Task description
Copy the lines below exactly. Start at the first and finish with the line containing "[r2SCAN+rVV10] MgZn3O4 (Cm): atomic".

####

[r2SCAN] La3Pd20Si6 (No. 225): atomic volume = 16 Å³/atom
[r2SCAN] PdSbAs (No. 198): atomic volume = 21 Å³/atom
[r2SCAN] Ca2Ir2O7 (Imma): atomic volume = 12 Å³/atom
[r2SCAN+rVV10] Ho5NiBi2 (No. 62): atomic volume = 26 Å³/atom
[B3LYP] Au31InS16 (No. 166): atomic volume = 27 Å³/atom
[r2SCAN+rVV10] MgZn3O4 (Cm): atomic volume = 12 Å³/atom
[r2SCAN+rVV10] Bi4O7 (No. 2): atomic volume = 15 Å³/atom [experimental value: volume = 15.47 Å³/atom (diffraction)]
[r2SCAN] Mo2Co (No. 140): atomic volume = 14 Å³/atom
[r2SCAN] SrZnF4 (I41/a): atomic volume = 14 Å³/atom [experimental value: volume = 14.42 Å³/atom (diffraction)]
[r2SCAN+rVV10] Ag2HgGeTe3Se (Cm): atomic volume = 30 Å³/atom
[r2SCAN] Ga4SnSb2Te (I-4): atomic volume = 29 Å³/atom
[r2SCAN0] Hf7Sn8TaF48 (I4/mmm): atomic volume = 21 Å³/atom
[r2SCAN+rVV10] half-Heusler ZrCoBi: atomic volume = 20 Å³/atom
[r2SCAN+rVV10] HfTi2N2 (Immm): atomic volume = 12 Å³/atom
[r2SCANh] Li4Ni2Fe5O12 (P21): atomic volume = 9 Å³/atom
[r2SCAN] Nb6RhAu (Pm-3): atomic volume = 17 Å³/atom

Computed values

1. Ti₂TaSi₆ (C222), (001) facet, 19.6 Å thick layer: PET-OMat-S (machine-learned potential) surface energy γ 1.63 J/m^2
2. CrNi₁₄Cu (P4/mmm), Bᵢ[0], 32-atom simulation cell, with respect to the elemental phases: DFT-PBEsol E_form -0.05 eV
3. Mg2Cd3Te5 (Imm2): WC (remark: doubtful: it includes the strain energy of another functional's geometry) ΔH_f -0.52 eV atom⁻¹
4. Ga₂AlIn₃N₆ (P1): MACE-MPA-0+D3(BJ) (machine-learned potential) ΔH_f -0.45 eV atom⁻¹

Simulation summary

Task: estimate the r2SCAN result for Fr2KAmF6 (Fm-3m).
Answer: distance to the next valence band of its spin 0.00 eV

Task: estimate the r2SCAN+U result for Ge3 Li2 Mn1 O8 (#166).
Answer: distance to the next valence band of its spin 0.00 eV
First-principles data

According to r²SCAN, Zr20Sb12N3Br in P-31m has a shear modulus of 59 GPa and a Young's modulus of 152 GPa. According to r²SCAN, MgPdSe in F-43m has a density of 6.09 g/cm³, an energy above competing phases of 269 meV/atom, a cohesive energy of 3.50 eV/atom and a states at Fermi level of 0.09 per eV per atom. According to r²SCAN, gallium tantalate in I4_1md has a volume of 10.9 Å³/atom. At the r²SCAN level, Co9S4 in I4/m shows a largest atomic moment of 2.00 μB, a magnetisation of 0.00 T, a size of the spin polarisation at Fermi level of 0.00 % and a lead of parallel spins over the best other order of -50 meV per magnetic atom. According to r²SCAN, CsTlP2S6 in Pmmn has a net moment of 0.00 μB/atom. At the r²SCAN level, O at infinite dilution in N5Ti2W3 in C2 shows a heat of solution of O on N's site of -1.27 eV, a heat of solution of O on N's site at saturation of 2.25 eV and a change of volume by one atom of O on N's site of 0.8 Å³. According to r²SCAN, NSc3Zr in P6_3/mmc has a largest atomic moment of 0.31 μB, a magnetisation of 0.00 T, a size of the spin polarisation at Fermi level of 0.00 % and a lead of parallel spins over the best other order of -7 meV per magnetic atom. At the the study of doping limits (r²SCAN+rVV10, against HSE06's band edges) level, OsSbP in P21/c shows a p-type doping limit above the valence-band top of -0.45 eV and a n-type doping limit below the conduction-band bottom of -0.14 eV. According to r²SCAN, KO3RbSn2 in R-3m has a density of 4.35 g/cm³, an energy above competing phases of 9 meV/atom and a cohesive energy of 3.92 eV/atom. According to r²SCAN, Al4Au8Ca in I4/mmm has a density of 12.44 g/cm³, an energy above competing phases of 15 meV/atom, a cohesive energy of 3.85 eV/atom and a states at Fermi level of 0.29 per eV per atom. At the r²SCAN level, Co3Ge2 in R-3m shows a largest atomic moment of 1.15 μB, a magnetisation of 0.00 T, a size of the spin polarisation at Fermi level of 0.00 % and a lead of parallel spins over the best other order of -28 meV per magnetic atom. At the r²SCAN level, Zr6Au3C4 in P63/mmc (remark: the magnetic order is undecided) shows a net moment of 0.05 μB/atom.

[harmonic transition-state theory on optB88-vdW//rev-vdW-DF2] reaction Al(EtCp)(CH3)2* → Al(EtCp)(CH3)* + CH3* on Al/Ni-terminated NiAl(110) (remark: the same calculation in rev-vdW-DF2 missed its lab check on barriers): log10(kf/s⁻¹) at 200 °C = 13.0, log10(kf/s⁻¹) at 300 °C = 13.1, log10(kf/s⁻¹) at 400 °C = 13.1, 300 °C reverse rate constant per site at unit coverages, log10(k/s⁻¹) = 11.4, log10 of the reaction probability per gas-surface collision at 300 °C = 0.0
[harmonic transition-state theory on rev-vdW-DF2] reaction Pt(Cp)* → Pt* + (Cp)* on Si-terminated PtSi(011) (axes b < a < c) (remark: this method missed its lab check on barriers; the saddle has no imaginary mode on a rigid slab): log10(kf/s⁻¹) at 200 °C = 5.7, log10(kf/s⁻¹) at 300 °C = 7.1, log10(kf/s⁻¹) at 400 °C = 8.2, 300 °C reverse rate constant per site at unit coverages, log10(k/s⁻¹) = 10.7
[harmonic transition-state theory on RPBE//rev-vdW-DF2] bond-breaking step that turns adsorbed Ti(NH₂)I₃ into adsorbed Ti(NH)I₃ plus hydrogen adatom on N/Ti-terminated TiN(100): log10(kf/s⁻¹) at 200 °C = 0.0, log10(kf/s⁻¹) at 300 °C = 2.3, log10(kf/s⁻¹) at 400 °C = 3.8, 300 °C reverse rate constant per site at unit coverages, log10(k/s⁻¹) = 6.4
[harmonic transition-state theory on r2SCAN+rVV10//rev-vdW-DF2] the reaction SiF2N(CH3)2* → SiFN(CH3)2* + F* on Ni/Si-terminated NiSi(111) (remark: the same calculation in rev-vdW-DF2 missed its lab check on barriers; no saddle, as the path falls straight to the products): log10(kf/s⁻¹) at 200 °C = 4.5, log10(kf/s⁻¹) at 300 °C = 6.1, log10(kf/s⁻¹) at 400 °C = 7.3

Simulation summary

According to MACE-MPA-0 (machine-learned potential), Ba4CaBi2O2 (P4/mmm) has a volume of 33.9 Å³ per atom.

Calculated properties

Crystal  Space group  Case  observed  Functional  Cell volume per atom [Å³ per atom]
PuB12  Fm-3m  -  -  SCAN+rVV10  7.9
SrCaTeO5  Cm  -  -  r2SCAN  15.8
rhombohedral Ga5Al2P3Sb4  R3m, rhombohedral  -  -  PET-OMat-S (machine-learned potential)  25.9
orthorhombic TlNbF8  Amm2, orthorhombic  -  -  WC  14.0
cubic Ge3P4  P-43m, cubic  -  -  B3LYP  21.5
orthorhombic C2N2S  Cmce, orthorhombic  -  C2N2S (Pbca): volume 18.88 Å³/atom (diffraction)  HSE06+D3  20.2
tetragonal ordered Sc0.8In0.2N  I4/m, tetragonal  -  -  r2SCAN  11.7
trigonal Pd2AuTe6  P-31m, trigonal  -  -  HISS+SOC  24.9
RbKNaAs  P63mc  -  -  PBEsol  33.5
tetragonal Mo4IrRhCo2  P4/mmm, tetragonal  -  -  HSEsol  13.2
N  C2/c  at 2 GPa  -  r²SCAN+D3(BJ)  15.7
monoclinic ordered WS0.75Se1.25  Pm, monoclinic  -0.8% biaxial strain in the (001) plane  -  PET-MAD-S 1.6+D3(BJ) (machine-learned potential)  19.4
trigonal ordered Ga0.875Al0.125Se0.625S0.375  P3m1, trigonal  -  -  HSE06+D3  24.0
A15 trivanadium silicide  Pm-3n, cubic  -  volume 13.24 Å³/atom (diffraction)  PET-OMat-S (machine-learned potential)  13.0
monoclinic C16F8I2  P21/c, monoclinic  at 8 GPa  C16F8I2 (P21/c) at ambient pressure: volume 15.33 Å³/atom (123 K, diffraction)  PET-MAD-S 1.6+D3(BJ) (machine-learned potential)  11.6
TiPdNi4  F-43m  -2.4% uniaxial strain along [001]  -  PET-OMat-S (machine-learned potential)  12.2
Computed values

Within GGA-PBEsol, D019 Fe3Ge is found to have a net magnetization of 1.55 μB/atom. As measured, Fe3Ge (P63/mmc) has a saturation moment per atom of 1.65 μB (Ni3Sn type (D019), extrapolated to 0 K).
Fe2Rh3Pt2 (space group C2/m) was studied in PBEsol+DMFT (remark: not the ground state), where its largest paramagnetic-state d-shell local moment at long times equals 2.693 μ_B and its maximum equal-time d-shell moment equals 2.908 μ_B.
triclinic C18H4F4N4Se4 (space group #2) (lattice fixed to that of C18H4F4N4S4) was studied in r2SCAN+D4 (remark: doubtful), where its m_e* equals 1.69 m0.
Mn3Fe2Co2 (space group Fmmm) (+2.4% uniaxial strain along [001]) was studied in r²SCAN, where its D(E) averaged from about 0.2 eV below to about 0.2 eV above E_F equals 0.628 states/eV per atom, its spin polarization P close to the Fermi level equals -52.50 %, its largest atomic spin magnetic moment equals 3.698 μ_B, its ΔE vs. the undeformed cell equals 4.692 meV atom⁻¹ and its axial stress under uniaxial loading (tensile positive) equals 4.891 GPa.
monoclinic Ba3Sr2CaPd3Ag3 (space group #5) (+2% biaxial strain parallel to (100)) was studied in r2SCAN+rVV10, where its volume equals 30.6 A^3/atom.
orthorhombic zirconium titanium sulfide ZrTi5S8 (space group #65) (-3% [001] uniaxial strain) was studied in r²SCAN, where its unit-cell edge length a equals 7.131 Å, its unit cell dimension b equals 9.756 Å, its lattice constant c equals 6.825 Å, its ρ_calc equals 4.106 g/cm^3, its mean nearest-neighbour distance equals 2.443 Å and its shortest Ti nearest-neighbour distance equals 2.415 Å.
trigonal platinum palladium selenide Pt2PdSe6 (space group #162) was studied in BEEF-vdW, where its D(E) averaged from about 0.2 eV below to about 0.2 eV above E_F equals 0.275 states/eV per atom.
Within PET-MAD-S 1.6 (machine-learned potential), Hf4NbC4 (space group I4/m) (-2% biaxial strain in the (001) plane) is found to have a ΔE vs. the undeformed cell of 16.46 meV atom⁻¹ and an avg. in-plane stress (+ = tension) of -10.29 GPa.
Within GGA-PBEsol, MnCu4Hg5 (space group P4/mmm) (-1.2% biaxial strain in the (001) plane) is found to have a volume of 16.0 A^3/atom.
orthorhombic titanium cobalt silicide TiCoSi (space group #62) (-1% [100] uniaxial strain) was studied in r²SCAN, where its longest Ti bond length in the first coordination shell equals 3.235 Å and its strain averaged over the two transverse directions equals 0.242 %.
Within HSE, Sc4CoPd2Zn (space group R-3m) is found to have a calculated E_g of 0.00 eV.
trigonal copper titanium nitride Cu2TiN2 (space group #164) was studied in PET-MAD-S 1.6 (machine-learned potential), where its compression modulus equals 188 GPa.
Within r²SCAN, orthorhombic titanium tantalum nickel silicide TiTa2NiSi4 (space group #25) (at 3 GPa) (remark: doubtful: it relaxed to a cell whose proportions differ from the given one's by over 8%) is found to have a D(E) averaged from about 0.2 eV below to about 0.2 eV above E_F of 0.428 states/eV per atom.
Within GGA-PBEsol, tetragonal gadolinium copper oxide GdCu2O4 (space group #88) is found to have a D(E) averaged from about 0.4 eV below to about 0.4 eV above E_F of 0.399 states/eV per atom, a spin polarization P close to the Fermi level of 21.37 %, a modulus of rigidity (Hill average) of 54.86 GPa, a VRH Young's modulus of 148.5 GPa, a C11 of 221.7 GPa and a C12 of 117.3 GPa.
Within r2SCAN+rVV10+SOC, triclinic Pb4Cd2O4BrCl3 (space group #1) is found to have a m_e* of 0.51 m0.
Within TM, hexagonal CaZnOTe (space group #186) is found to have a m_e* of 0.26 m0.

####

Expected output
[r2SCAN] La3Pd20Si6 (No. 225): atomic volume = 16 Å³/atom
[r2SCAN] PdSbAs (No. 198): atomic volume = 21 Å³/atom
[r2SCAN] Ca2Ir2O7 (Imma): atomic volume = 12 Å³/atom
[r2SCAN+rVV10] Ho5NiBi2 (No. 62): atomic volume = 26 Å³/atom
[B3LYP] Au31InS16 (No. 166): atomic volume = 27 Å³/atom
[r2SCAN+rVV10] MgZn3O4 (Cm): atomic volume = 12 Å³/atom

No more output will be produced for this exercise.